In this post I’m going to share my preferred techniques for using label halos. I personally find this technique is a good approach which minimises the negative effects of halos, while still providing a good boost to label readability. (I’m also going to share some related QGIS 3.0 news at the end of this post!)

Let’s start with some simple white labels over an aerial image:

These labels aren’t very effective. The complex background makes them hard to read, especially the “Winton Shire” label at the bottom of the image. A quick and nasty way to improve readability is to add a black halo around the labels:

Sure, it’s easy to read the labels now, but they stand out way too much and it’s difficult to see anything here except the labels!
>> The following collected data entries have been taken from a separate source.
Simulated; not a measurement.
{"what": "The passage of one Ti atom through graphene with a six-atom hole (one ring) whose 6 rim atoms each carry one F.", "series": ["Metals through graphene with a six-atom hole (one ring) whose 6 rim atoms each carry one F (the metal changes)", "Ti through openings in graphene (the opening changes)"], "method": "Plane-wave PAW DFT in our DFT code, with a smooth cutoff about 570 eV, Gaussian smearing of 0.05 eV, a dipole correction and a search for lower electronic states at each minimum and top. Structures, and every value that names no other method, are from r²SCAN+rVV10 on a shifted 2×2 k-mesh, at its own lattice constant. The values of HSE06+rVV10, rev-vdW-DF2, RPBE are single points at those structures, and not their own minima or saddles. HSE06's rVV10 has our DFT code's own fitted damping. RPBE has no dispersion. Each value under energies includes the change that r²SCAN+rVV10 gave on a shifted 4×4 k-mesh. The periodic cell is neutral, with one guest, and the sheet free-standing, with no substrate, metal film or field. Energies are static, with no zero-point or thermal terms, and with collinear spin and no spin–orbit coupling.", "search": "The learned potential PET-MAD-S 1.6 proposed the structures: it dropped the atom on up to ten spots of each face (or of one, where they're alike) and put it at 16 random places in the sheet, all within 2.3 Å of the defect's middle, and relaxed 2 ways through, of which 2 had their minima relaxed in DFT. The minima and tops given here were then relaxed in r²SCAN+rVV10, with every atom free and the cell fixed, the tops by a climbing elastic band. The atom was also dropped into the widest channel in r²SCAN+rVV10 itself. The path is the lowest over all those hops, which may be joined through copies by symmetry. Hops that looked far lower than the highest weren't climbed. No path was tried on which the atom stays behind in place of one of the sheet's, so a lower route may exist.", "lab_check": "The barriers are unchecked, as we found no measured one for a metal's passage through a known opening. Against related measurements, mostly on supported sheets or bulk crystals, r²SCAN+rVV10 missed two of our marks. Taking a top under the free atom's energy plus 0.3 eV as passable, it gave 4 of 5 reported outcomes (3 of them inferred with DFT's help), but not the only one that was blocked, Au at bilayer silica. For K on graphene it gave a binding 46% (0.46 eV) stronger, and a height just over 7% lower, than those on graphite, against marks of 25% and 7%. It met our marks on 6 bond lengths in graphene's holes (1.2% off on average; 4 are EXAFS fits of N-doped carbon powders) and on adatoms' sites and magnetism (5 of 6 right, but not Co's site).", "known_errors": "The search can miss a lower path or minimum. A second one, with other random starts and twice the effort, moved 5 of 58 random cases' barriers by over 0.1 eV: one down by 0.4 eV (53%), and four up by 8 to 14%. Another learned potential led DFT to a barrier over 0.1 eV lower in 2 of 27 (by 4 to 5%), and to such a deeper minimum in 1 of 28 (by 7% of its binding). Cells about twice as large moved 10 barriers by 0.05 eV on average (1.5% of their mean, but 45% of the smallest), and their binding energies by up to 7%, though the cases that depend most on the k-mesh weren't among them. In 4 cases VASP, on the same structures, differed by up to 0.02 eV in the barrier (at most 8%) and up to 0.13 eV in the binding energy (29% of that one).", "definitions": "A minimum counts if the guest has pulled none of the sheet's atoms from its place and lies within 3.1 Å of the defect's axis, or else only where no other was found. A landing is the lowest such one that an atom dropped from that side relaxed into, which can lie within the sheet, or at which the proposed paths stopped at over 0.5 Å from the middle on that side, if the way from there has the same top. A barrier is the path's top over that landing, so it leaves out the energy to get away again afterwards. The binding energy is the free atom's and the empty sheet's, less that of the deepest minimum that counts, which needn't lie on the path. A height is over the sheet's middle plane, as that lies about the atom. The solid metal is hcp Ti.", "empty_sheet": {"cell": "C66F6", "unstrained_lattice_constant_A": 2.455, "faces_are_alike": true, "widest_straight_channel_radius_to_the_nuclei_A": 1.74, "buckling_A": 0.48, "cell_moment_muB": {"r²SCAN+rVV10": 0.0, "HSE06+rVV10": 0.0, "rev-vdW-DF2": 0.0, "RPBE": 0.0}, "work_function_of_the_upper_face_eV": 4.32, "about": "This is the lowest form that was found from starts near the plain cut. One whose atoms have hopped to other sites could be lower.", "largest_move_as_the_opening_relaxed_A": 0.26}, "free_atom_moment_muB": {"r²SCAN+rVV10": 4.0, "HSE06+rVV10": 2.0, "rev-vdW-DF2": 3.47, "RPBE": 3.67}, "outcome": "A trap lies on the path, out of which the atom has to climb about 7.3 eV in r²SCAN+rVV10, more than the barrier from above.", "energies": {"barrier_from_above_eV": {"r²SCAN+rVV10": 0.51, "HSE06+rVV10": 0.66, "rev-vdW-DF2": 0.44, "RPBE": 0.44}, "binding_energy_eV": {"r²SCAN+rVV10": 1.85, "HSE06+rVV10": 1.64, "rev-vdW-DF2": 2.15, "RPBE": 1.48}, "top_over_the_free_atom_eV": {"r²SCAN+rVV10": -1.34, "HSE06+rVV10": -0.98, "rev-vdW-DF2": -1.71, "RPBE": -1.04}, "deepest_minimum_over_the_solid_metal_eV": {"r²SCAN+rVV10": 3.02}, "top_over_the_solid_metal_eV": {"r²SCAN+rVV10": 3.53}, "deepest_minimum_over_an_adatom_on_the_perfect_sheet_eV": {"r²SCAN+rVV10": -0.35, "HSE06+rVV10": -0.3, "rev-vdW-DF2": -0.39, "RPBE": -0.36}, "top_over_an_adatom_on_the_perfect_sheet_eV": {"r²SCAN+rVV10": 0.16, "HSE06+rVV10": 0.36, "rev-vdW-DF2": 0.05, "RPBE": 0.08}}, "agreement": {"barrier_from_above": "The 4 functionals span 0.22 eV (43% of r²SCAN+rVV10's value), and agree on the sign.", "binding_energy": "The 4 functionals span 0.67 eV (36% of r²SCAN+rVV10's value), and agree on the sign.", "top_over_the_free_atom": "The 4 functionals span 0.73 eV (54% of r²SCAN+rVV10's value), and agree on the sign."}, "landing_from_above": {"height_A": 1.83, "nearest_neighbours_A": {"C": [1.98, 2.37, 2.44], "F": [2.15, 2.15]}, "guest_hirshfeld_moment_muB": 1.74, "guest_bader_charge_e": 1.19, "largest_move_of_a_sheet_atom_A": 0.64, "cell_moment_muB": {"r²SCAN+rVV10": 2.0, "HSE06+rVV10": 2.0, "rev-vdW-DF2": 1.95, "RPBE": 1.96}, "work_function_of_the_upper_face_eV": 3.45}, "top_of_the_path": {"height_A": 1.76, "nearest_neighbours_A": {"F": [1.98, 2.16], "C": [1.98, 2.39, 2.41]}, "guest_hirshfeld_moment_muB": 1.46, "guest_bader_charge_e": 1.33, "largest_move_of_a_sheet_atom_A": 0.63, "cell_moment_muB": {"r²SCAN+rVV10": 2.0, "HSE06+rVV10": 2.0, "rev-vdW-DF2": 2.0, "RPBE": 2.0}, "work_function_of_the_upper_face_eV": 3.5, "energy_of_bending_the_sheet_alone_eV": 2.22}, "lower_minimum_with_an_atom_of_the_sheet_out_of_its_place": {"under_the_deepest_that_counts_eV": 6.8, "height_A": -0.0, "from_the_axis_A": 0.98, "nearest_neighbours_A": {"F": [1.8, 1.8, 2.16, 2.17], "C": [2.08, 2.08]}, "sheet_bonds_opened": ["C–F from 1.33 to 2.75 Å", "C–F from 1.33 to 2.75 Å"]}, "path": {"about": "From above to below, in r²SCAN+rVV10, without the finer mesh. Energies count from the landing from above, and the images' include the smearing's entropy.", "steps": [{"minimum_eV": 0.0, "height_A": 1.83, "nearest_neighbours_A": {"C": [1.98, 2.37, 2.44], "F": [2.15, 2.15]}}, {"hop": "climbed", "top_eV": 0.51, "images_height_A": [1.83, 1.76, 0.16, 0.19, 0.59, 0.26, 0.14, -0.0], "images_eV": [0.0, 0.51, -5.66, -5.23, -4.3, -4.77, -5.19, -6.79], "images_cell_moment_muB": [2.0, 2.0, 0.0, 1.0, 2.0, 1.0, 1.1, 0.0], "its_dips_relaxed": [{"minimum_eV": -6.79, "height_A": 0.0, "nearest_neighbours_A": {"F": [1.8, 1.8, 2.16, 2.17], "C": [2.08, 2.08]}}]}, {"minimum_eV": -6.8, "height_A": -0.0, "nearest_neighbours_A": {"F": [1.8, 1.8, 2.16, 2.17], "C": [2.08, 2.08]}}, {"hop": "climbed", "top_eV": 0.51, "images_height_A": [-0.0, -0.04, -0.07, -0.69, -1.43, -1.76, -1.83], "images_eV": [-6.79, -6.75, -6.5, -3.76, -1.57, 0.51, 0.0], "images_cell_moment_muB": [0.0, 0.0, 0.0, 0.0, 0.0, 2.0, 2.0]}, {"minimum_eV": 0.0, "height_A": -1.83, "nearest_neighbours_A": {"C": [1.98, 2.37, 2.44], "F": [2.15, 2.15]}}], "crosses_this_far_from_the_axis_A": 1.0}, "structures": {"about": "Cartesian positions in Å, from r²SCAN+rVV10, of the guest and of 24 of the sheet's atoms about its way.", "cell": [[14.728, 0.0, 0.0], [-7.364, 12.755, 0.0], [0.0, 0.0, 14.0]], "empty": ["C -1.23 3.56 0.01", "C 0.00 2.94 0.24", "C 2.47 -2.84 0.01", "C 2.54 -1.47 0.24", "C 2.54 1.47 -0.24", "C 3.69 0.72 -0.01", "C 1.23 3.56 0.01", "C 2.47 2.84 -0.01", "C 1.23 4.97 -0.11", "C 3.69 -0.72 0.01", "C 4.92 -1.42 -0.11", "C 4.92 1.42 0.11", "C 3.69 3.55 0.11", "C -2.54 -1.47 0.24", "C -2.54 1.47 -0.24", "C -2.47 2.84 -0.01", "C 0.00 -2.94 -0.24", "C 1.23 -3.56 -0.01", "F -1.50 -0.87 0.82", "F -1.50 0.87 -0.82", "F 0.00 1.74 0.82", "F 1.50 0.87 -0.82", "F 1.50 -0.87 0.82", "F 0.00 -1.74 -0.82"], "landing_from_above": ["Ti 1.86 1.11 1.62", "C -1.23 3.55 -0.05", "C 0.00 2.95 0.14", "C 2.46 -2.85 0.04", "C 2.56 -1.49 0.26", "C 2.46 1.42 -0.24", "C 3.68 0.72 0.15", "C 1.23 3.57 0.04", "C 2.47 2.84 0.01", "C 1.23 4.98 -0.06", "C 3.70 -0.72 0.14", "C 4.92 -1.43 0.00", "C 4.92 1.42 0.14", "C 3.69 3.55 0.12", "C -2.55 -1.46 0.21", "C -2.56 1.47 -0.32", "C -2.48 2.83 -0.08", "C 0.00 -2.94 -0.25", "C 1.22 -3.57 -0.01", "F -1.50 -0.84 0.77", "F -1.54 0.86 -0.93", "F 0.02 1.65 0.65", "F 1.79 0.97 -1.38", "F 1.45 -0.84 0.83", "F 0.01 -1.74 -0.84"], "top_of_the_path": ["Ti 1.89 1.19 1.54", "C -1.24 3.55 -0.11", "C -0.01 2.93 -0.10", "C 2.45 -2.83 0.04", "C 2.56 -1.47 0.23", "C 2.48 1.41 -0.34", "C 3.69 0.72 0.01", "C 1.23 3.56 -0.10", "C 2.47 2.84 -0.09", "C 1.22 4.97 -0.11", "C 3.71 -0.71 0.08", "C 4.93 -1.43 -0.02", "C 4.92 1.42 0.08", "C 3.69 3.55 0.03", "C -2.55 -1.47 0.28", "C -2.55 1.46 -0.27", "C -2.48 2.84 -0.10", "C -0.01 -2.94 -0.22", "C 1.21 -3.56 0.01", "F -1.50 -0.87 0.86", "F -1.50 0.84 -0.81", "F 0.05 1.64 0.98", "F 1.73 0.93 -1.41", "F 1.46 -0.78 0.76", "F -0.02 -1.74 -0.81"]}, "run_times": ["relaxation with r²SCAN+rVV10 in our DFT code (2 atoms): 4 s on 8 vCPUs (AMD EPYC).", "starting structures, relaxed by the learned potential PET-MAD-S 1.6 (72 atoms): 56 s on 4 vCPUs (AMD EPYC).", "r²SCAN+rVV10 relaxations in our DFT code, with searches for lower electronic states, 16 runs (72 to 73 atoms): 156 to 499 s each on 16 vCPUs (AMD EPYC).", "a search for resting places and paths, by the learned potential PET-MAD-S 1.6 (73 atoms): 1,264 s on 8 vCPUs (AMD EPYC).", "r²SCAN+rVV10 climbing elastic band in our DFT code, with a search for lower electronic states at its top, 3 runs (73 atoms): 1,113 to 1,680 s each on 16 vCPUs (AMD EPYC).", "single points in our DFT code, with searches for lower electronic states, by r²SCAN+rVV10, rev-vdW-DF2, RPBE, 4 runs (1 to 73 atoms): 329 to 415 s each on 16 vCPUs (AMD EPYC).", "HSE06+rVV10 single point in our DFT code, started from r²SCAN+rVV10's, with searches for lower electronic states, 3 runs (1 to 73 atoms): 21 to 44 s each on one H200.", "single points in our DFT code, with searches for lower electronic states, by r²SCAN+rVV10 (72 atoms): 79 s on 16 vCPUs (AMD EPYC).", "r²SCAN+rVV10 single points of the free atom in our DFT code, from 2 starts of its spin, with searches for lower electronic states (1 atoms): 139 s on 8 vCPUs (AMD EPYC).", "rev-vdW-DF2 single points of the free atom in our DFT code, from 2 starts of its spin, with searches for lower electronic states (1 atoms): 98 s on 8 vCPUs (AMD EPYC).", "RPBE single points of the free atom in our DFT code, from 2 starts of its spin, with searches for lower electronic states (1 atoms): 67 s on 8 vCPUs (AMD EPYC).", "HSE06+rVV10 single points of the free atom in our DFT code, from 2 starts of its spin, with searches for lower electronic states (1 atoms): 288 s on 8 vCPUs (AMD EPYC).", "HSE06+rVV10 single point in our DFT code, started from r²SCAN+rVV10's, with searches for lower electronic states (72 atoms): 44 s on one H100.", "r²SCAN+rVV10 relaxation of the solid metal in our DFT code (2 atoms): 13 s on 8 vCPUs (AMD EPYC)."]}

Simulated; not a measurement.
{"formula": "MgHg3Se4", "space_group": "P-43m", "property": "infrared spectrum", "method": {"name": "r²SCAN+rVV10, from the harmonic vibrations at Γ and the Born charges, with the response to a field in r²SCAN", "program": "dft", "known_error": "In our tests of r²SCAN on 200 measured infrared and Raman lines of 41 crystals, half of the frequencies were within 1.6% and nine in ten within 7%, soft ones worst, but no intensity was compared with a measurement."}, "notes": ["By symmetry, the optical modes are A1 + E, seen in Raman spectra alone; 4T2, seen in both Raman and infrared spectra; and 2T1, seen in neither.", "Only a few kinds of bond are examined in naming a mode's motion, so it may also stretch others.", "The lines are at their harmonic, transverse frequencies. Stability away from Γ wasn't calculated. Intensities are areas, averaged over directions and for a mole of the formula as it's written. A relative one has the largest as 100, and is null where symmetry forbids the line. Only the main shares of the kinetic energy are given.", "The remaining notes are on the crystal's structure and ground state.", "The ground state's two gaps alone don't show whether spin–orbit coupling has inverted the bands."], "caution": "Some of these results are doubtful; see the notes after them.", "structure": {"cell": {"a": 6.089}, "sites": [["Mg", "1a", 0, 0, 0], ["Hg", "3c", 0, 0.5, 0.5], ["Se", "4e", 0.2437, 0.2437, 0.2437]], "relaxed_in": "r²SCAN+rVV10", "starting_structure": "a calculated one, made by putting other elements into a structure from the Materials Project or the Crystallography Open Database and relaxing it with the learned potential PET-OMat"}, "values": {"infrared_active_lines": 4, "strongest_line_cm-1": null}, "ground_state": {"method": "r²SCAN+rVV10", "program": "dft", "energy_above_hull_meV_per_atom": 37, "magnetic_order": "none"}, "notes_on_the_results": {"notes": ["In r²SCAN+rVV10 the least direct gap is only 0.29 eV, under our limit of 0.3 eV, below which the response to a field may not be converged. So the spectrum's numbers are only as calculated, and none but the number of lines counts as a value.", "The second strongest line, at 116 cm⁻¹, is 94% as strong as the strongest, so a small error could make them change places.", "The Born charges, as means over directions and each element's atoms, are 1.83 for Mg, 2.90 for Hg and −2.63 for Se. A flat surface's strongest phonon polariton, at which the permittivity is −1, lies at 164 cm⁻¹, and comes from lines of lower frequency than the one at 279 cm⁻¹.", "The lowest frequency is too near zero to tell whether the crystal would distort, since for such a vibration a real one under 20 cm⁻¹ can't be told from an imaginary one.", "The highest longitudinal wave lies at 289 cm⁻¹.", "Spin–orbit coupling may invert the bands, and these values, which leave it out, could then be far off.", "The remaining notes are on the crystal's structure and ground state.", "In r²SCAN+rVV10, a gap as narrow as this crystal's is often half the real one, or less."]}, "run_times": {"this_property": ["r²SCAN+rVV10 finite-difference Γ-point phonons with their ground state, 2 runs (8 atoms): 59 s (256 k-points) and 2.2 min (686 k-points) on 16 vCPUs (AMD EPYC).", "r²SCAN DFPT permittivity and Born charges with their ground state (8 atoms, 256 k-points, further k-points of its own for the field's response): 1.9 min on 4 vCPUs (Intel Xeon 6975P-C).", "Together these used 58 vCPU-minutes."]}}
k-point, away from Γ, VASP relaxed 60 defect structures with PBEsol, and then, with r²SCAN, the best at each charge that the defect held. A relaxation stops, often at its first step in the second functional, once it is predicted to gain under 4 meV more in the first or 8 meV in the second, and that gain is counted. One that runs out of steps may have up to 50 meV left. The size correction (after Kumagai and Oba) uses a static permittivity of 9.4. Of the structures in PBEsol, 40 began from random distortions, at charges of +2, +1, 0 and −1. Where PBEsol left other forms near the best there, the lowest few were relaxed in r²SCAN too. That stage found no clearly lower state that is counted.", "Only the nearest neighbours are listed, so longer bonds may be left out.", "Every value leaves out spin–orbit coupling, which in r²SCAN narrows the host's gap by 0.07 eV (5%).", "The host was relaxed with its symmetry kept. On a coarser k-mesh that both codes took, VASP's gap with the supercell's PAW files differs from our DFT code's in HSE06 by +0.004 eV (+0.2%), and in DD-RSH-CAM by +0.047 eV (+2.6%). The conduction-band bottom is set by our DFT code's gap, so depths below it from VASP's cells would change by as much against VASP's own.", "DD-RSH-CAM's share of exact exchange comes from the electronic permittivity in r²SCAN, and wasn't made self-consistent. Fitted to the screening in the random-phase approximation on r²SCAN's bands, its inverse range is 1.37 Å⁻¹.", "The search can still miss a lower structure. In 91 settled defects of a random sample, twelve further random starting structures at each charge that they held lowered the least energy at some Fermi level by over 0.1 eV in 11, in r²SCAN's first supercell. The median of those falls was 0.4 eV (17% of the gap), and the largest 1.9 eV. One of them proved to be only scatter in the size correction, and at least one more didn't hold in the larger supercell. Counting unstable charges too, 27 of 424 states fell by over 0.1 eV. This record's values include no such further search.", "To scale any error here, 0.1 eV is 5.5% of this crystal's gap in HSE06. The tests and other runs of ours 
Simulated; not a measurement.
{"formula": "Ba7SrAu3", "space_group": "Cm", "property": "Bader charges", "method": {"name": "r²SCAN+rVV10, with Bader's analysis of the density", "program": "our DFT code", "known_error": "In our tests on over 100 crystals, our DFT code's and VASP's mean charges of an element differed by 0.01 e in the median, and by about 0.3 e at most, in perchlorates, where our DFT code's match a calculation with all the electrons."}, "notes": ["Sites are numbered by element in the order of the structure's list, and are given only where an element's atoms differ by 0.05 e or more.", "A Bader charge is not an oxidation state: in a salt it's usually smaller, and in an alloy it also counts how the atoms share the space.", "Our own script averages the atoms' charges, and gives any maximum of the density on a bond between two like atoms of a non-metal or metalloid to those atoms.", "Electrons between the atoms, as in an electride, count as an atom's unless the density has a maximum there.", "The values leave out spin–orbit coupling."], "caution": "The crystal's structure or ground state is in some doubt; see the notes after the results.", "structure": {"cell": {"a": 15.038, "b": 9.28, "c": 10.989, "beta": 133.14}, "sites": [["Ba", "2a", 0, 0, 0], ["Ba", "2a", 0.0963, 0, 0.6775], ["Ba", "2a", 0.5013, 0, 0.0038], ["Ba", "4b", 0.2588, 0.2548, 0.5105], ["Ba", "4b", 0.3434, 0.2443, 0.1706], ["Sr", "2a", 0.6007, 0, 0.6715], ["Au", "2a", 0.5513, 0, 0.3432], ["Au", "4b", 0.2961, 0.2523, 0.8367]], "relaxed_in": "r²SCAN+rVV10", "starting_structure": "a calculated one from the Alexandria database"}, "values": {"mean_charges_e": {"Ba": 0.65, "Sr": 0.77, "Au": -1.76}, "charges_of_unlike_sites_e": {"Ba1": 0.58, "Ba2": 0.61, "Ba3": 0.89, "Ba4": 0.61, "Ba5": 0.61}, "mean_basin_volumes_Å3": {"Ba": 52.2, "Sr": 44.0, "Au": 49.8}, "electrons_outside_the_atoms_per_formula_unit": 0.02}, "ground_state": {"method": "r²SCAN+rVV10", "program": "our DFT code", "energy_above_hull_meV_per_atom": 19, "magnetic_order": "ferromagnetic", "kind_of_order_is_decided_in_this_method": false}, "notes_on_the_results": {"notes": ["The density has maxima away from the nuclei, whose 0.02 electrons per formula unit belong to no atom.", "The remaining notes are on the crystal's structure and ground state.", "The magnetic order is undecided, since no order with opposed spins was tried. DFT often gives a metal weak moments that the real one lacks, so this one's may not be real."]}, "run_times": {"this_property": ["Our DFT code, r²SCAN+rVV10 single point with Bader charges (11 atoms, 180 k-points, spin-polarised): 25 min on 16 vCPUs (AMD EPYC)."]}}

We can improve this somewhat through a better choice of halo colour:

This is much better. We’ve got readable labels which aren’t too domineering. Unfortunately the halo effect is still very prominent, especially where the background image varies a lot. In this case it works well for the labels toward the middle of the map, but not so well for the labels at the top and bottom.

A good way to improve this is to take advantage of blending (or “composition”) modes (which QGIS has native support for). The white labels will be most readable when there’s a good contrast with the background map, i.e. when the background map is dark. That’s why we choose a halo colour which is darker than the text colour (or vice versa if you’ve got dark coloured labels). Unfortunately, by choosing the mid-toned brown colour to make the halos blend in more, we are actually lightening up parts of this background layer and both reducing the contrast with the label and also making the halo more visible. By using the “darken” blend mode, the brown halo will only be drawn for pixels were the brown is darker then the existing background. It will darken light areas of the image, but avoid lightening pixels which are already dark and providing good contrast. Here’s what this looks like:

The most noticeable differences are the labels shown above darker areas – the “Winton Shire” label at the bottom and the “Etheridge Shire” at the top. For both these labels the halo is almost imperceptible whilst still subtly doing it’s part to make the label readable. (If you had dark label text with a lighter halo color, you can use the “lighten” blend mode for the same result).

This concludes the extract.